- [Extract provided]
↓

Decomposed (NFD) Cyrillic — combining breve (`й`) and diaeresis (`ї`, `ё`) — is
always recomposed, so input from NFD sources (e.g. macOS filenames) stems
identically to NFC. This is unconditional and never alters NFC text.

API surface: `Stem`, `StemWith`, `StemRunes`, `StemRunesWith`, `Options`,
`DefaultOptions`. `StemRunes*` is the allocation-conscious form; its result may
alias the input — clone before mutating.

## Performance

| | ns/word | allocs/word |
|---|---:|---:|
| `Stem` (string API) | ~204 | 1 |
| `StemRunes` (no normalisation copy) | ~127 | **0** |

Measured on Apple M4 Max, Go 1.25, over `bench/words.txt`. Full methodology and
numbers in [`docs/bench.md`](./docs/bench.md). Reproduce with `make bench`.

## Bleve integration

The [`bleveuk`](./bleveuk) sub-package registers a Bleve token filter
(`uk_stem`), a Ukrainian stopword filter (`stop_uk`), and an analyzer (`uk`)

↑

- [Problem to work on] List all the names that the text on Cyrillic stemming gives under "API surface", in the order in which they appear there.

- [Extracted material]
↓

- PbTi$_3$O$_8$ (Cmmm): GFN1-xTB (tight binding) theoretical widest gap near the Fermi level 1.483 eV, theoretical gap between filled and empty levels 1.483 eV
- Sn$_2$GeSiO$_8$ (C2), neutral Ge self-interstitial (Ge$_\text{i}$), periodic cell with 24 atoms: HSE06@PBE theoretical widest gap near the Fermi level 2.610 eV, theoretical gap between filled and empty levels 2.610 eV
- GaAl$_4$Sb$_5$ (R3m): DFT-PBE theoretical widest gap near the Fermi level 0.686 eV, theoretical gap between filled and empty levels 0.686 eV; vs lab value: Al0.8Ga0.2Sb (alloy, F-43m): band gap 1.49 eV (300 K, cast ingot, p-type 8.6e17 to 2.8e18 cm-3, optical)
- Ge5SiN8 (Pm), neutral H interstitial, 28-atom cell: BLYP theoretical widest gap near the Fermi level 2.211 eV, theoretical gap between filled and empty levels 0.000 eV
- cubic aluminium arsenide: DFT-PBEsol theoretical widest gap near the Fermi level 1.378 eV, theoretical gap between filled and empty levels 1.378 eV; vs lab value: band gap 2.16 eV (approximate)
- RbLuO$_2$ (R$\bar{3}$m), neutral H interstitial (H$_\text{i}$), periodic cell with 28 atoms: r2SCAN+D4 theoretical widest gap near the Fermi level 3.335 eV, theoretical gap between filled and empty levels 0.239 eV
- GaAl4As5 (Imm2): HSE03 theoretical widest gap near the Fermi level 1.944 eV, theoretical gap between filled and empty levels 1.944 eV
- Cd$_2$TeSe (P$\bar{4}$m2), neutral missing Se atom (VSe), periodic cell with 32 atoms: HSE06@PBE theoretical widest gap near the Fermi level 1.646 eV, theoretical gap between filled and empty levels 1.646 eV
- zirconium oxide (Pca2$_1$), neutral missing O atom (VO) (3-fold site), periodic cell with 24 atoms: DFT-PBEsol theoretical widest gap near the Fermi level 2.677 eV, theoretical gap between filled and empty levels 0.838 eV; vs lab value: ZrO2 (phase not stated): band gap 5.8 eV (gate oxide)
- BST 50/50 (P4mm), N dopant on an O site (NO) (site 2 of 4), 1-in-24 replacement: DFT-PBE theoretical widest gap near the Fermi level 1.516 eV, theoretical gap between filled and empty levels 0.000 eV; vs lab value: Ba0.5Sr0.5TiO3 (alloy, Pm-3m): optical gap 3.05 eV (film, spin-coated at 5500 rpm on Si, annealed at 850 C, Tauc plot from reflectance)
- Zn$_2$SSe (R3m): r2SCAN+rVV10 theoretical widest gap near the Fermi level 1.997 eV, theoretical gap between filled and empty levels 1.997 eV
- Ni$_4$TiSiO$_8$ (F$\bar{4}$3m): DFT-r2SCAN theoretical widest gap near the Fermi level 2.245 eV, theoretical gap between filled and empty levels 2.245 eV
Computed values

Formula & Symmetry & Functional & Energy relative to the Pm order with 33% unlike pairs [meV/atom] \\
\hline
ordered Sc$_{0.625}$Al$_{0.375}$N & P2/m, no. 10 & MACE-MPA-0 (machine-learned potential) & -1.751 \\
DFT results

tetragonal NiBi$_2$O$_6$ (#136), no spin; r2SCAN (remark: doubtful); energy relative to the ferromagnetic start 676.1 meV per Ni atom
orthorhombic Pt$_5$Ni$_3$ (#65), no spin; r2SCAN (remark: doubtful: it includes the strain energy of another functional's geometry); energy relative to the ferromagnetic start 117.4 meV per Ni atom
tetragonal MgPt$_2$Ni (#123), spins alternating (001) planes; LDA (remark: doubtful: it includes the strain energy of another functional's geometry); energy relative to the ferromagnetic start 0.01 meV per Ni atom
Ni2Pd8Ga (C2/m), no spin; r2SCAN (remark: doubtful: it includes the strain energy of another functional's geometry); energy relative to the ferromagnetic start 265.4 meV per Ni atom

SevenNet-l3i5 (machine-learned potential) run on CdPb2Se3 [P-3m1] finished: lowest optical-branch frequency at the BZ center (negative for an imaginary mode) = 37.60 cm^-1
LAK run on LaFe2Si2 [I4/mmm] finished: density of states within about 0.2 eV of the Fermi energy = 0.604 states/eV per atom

↑
↓

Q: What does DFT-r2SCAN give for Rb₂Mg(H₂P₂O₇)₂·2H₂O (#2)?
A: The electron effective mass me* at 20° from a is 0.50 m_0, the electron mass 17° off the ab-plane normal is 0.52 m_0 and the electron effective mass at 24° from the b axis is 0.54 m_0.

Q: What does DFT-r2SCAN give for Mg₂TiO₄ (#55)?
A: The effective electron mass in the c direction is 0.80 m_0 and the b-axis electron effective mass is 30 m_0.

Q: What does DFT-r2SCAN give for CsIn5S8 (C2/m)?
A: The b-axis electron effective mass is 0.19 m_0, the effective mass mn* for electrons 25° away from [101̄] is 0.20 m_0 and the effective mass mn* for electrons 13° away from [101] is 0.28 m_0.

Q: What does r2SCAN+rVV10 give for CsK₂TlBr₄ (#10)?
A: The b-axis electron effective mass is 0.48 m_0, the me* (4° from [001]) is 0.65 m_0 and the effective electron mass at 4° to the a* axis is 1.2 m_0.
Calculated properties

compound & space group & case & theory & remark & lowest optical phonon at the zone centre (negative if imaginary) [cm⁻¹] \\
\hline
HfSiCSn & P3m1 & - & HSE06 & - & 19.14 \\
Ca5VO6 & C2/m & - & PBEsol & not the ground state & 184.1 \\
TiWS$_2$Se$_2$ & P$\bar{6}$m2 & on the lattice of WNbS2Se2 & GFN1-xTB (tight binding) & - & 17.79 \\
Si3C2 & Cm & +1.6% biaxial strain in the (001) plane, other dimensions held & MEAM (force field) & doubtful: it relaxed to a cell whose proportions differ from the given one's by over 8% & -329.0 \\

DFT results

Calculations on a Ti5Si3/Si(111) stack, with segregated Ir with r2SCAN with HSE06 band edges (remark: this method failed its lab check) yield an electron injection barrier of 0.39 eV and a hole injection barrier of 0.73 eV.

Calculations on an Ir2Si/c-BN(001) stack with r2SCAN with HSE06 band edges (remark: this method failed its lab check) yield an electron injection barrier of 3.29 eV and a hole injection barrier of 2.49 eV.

↑

- [Response to this exercise] `Stem`, `StemWith`, `StemRunes`, `StemRunesWith`, `Options`, `DefaultOptions`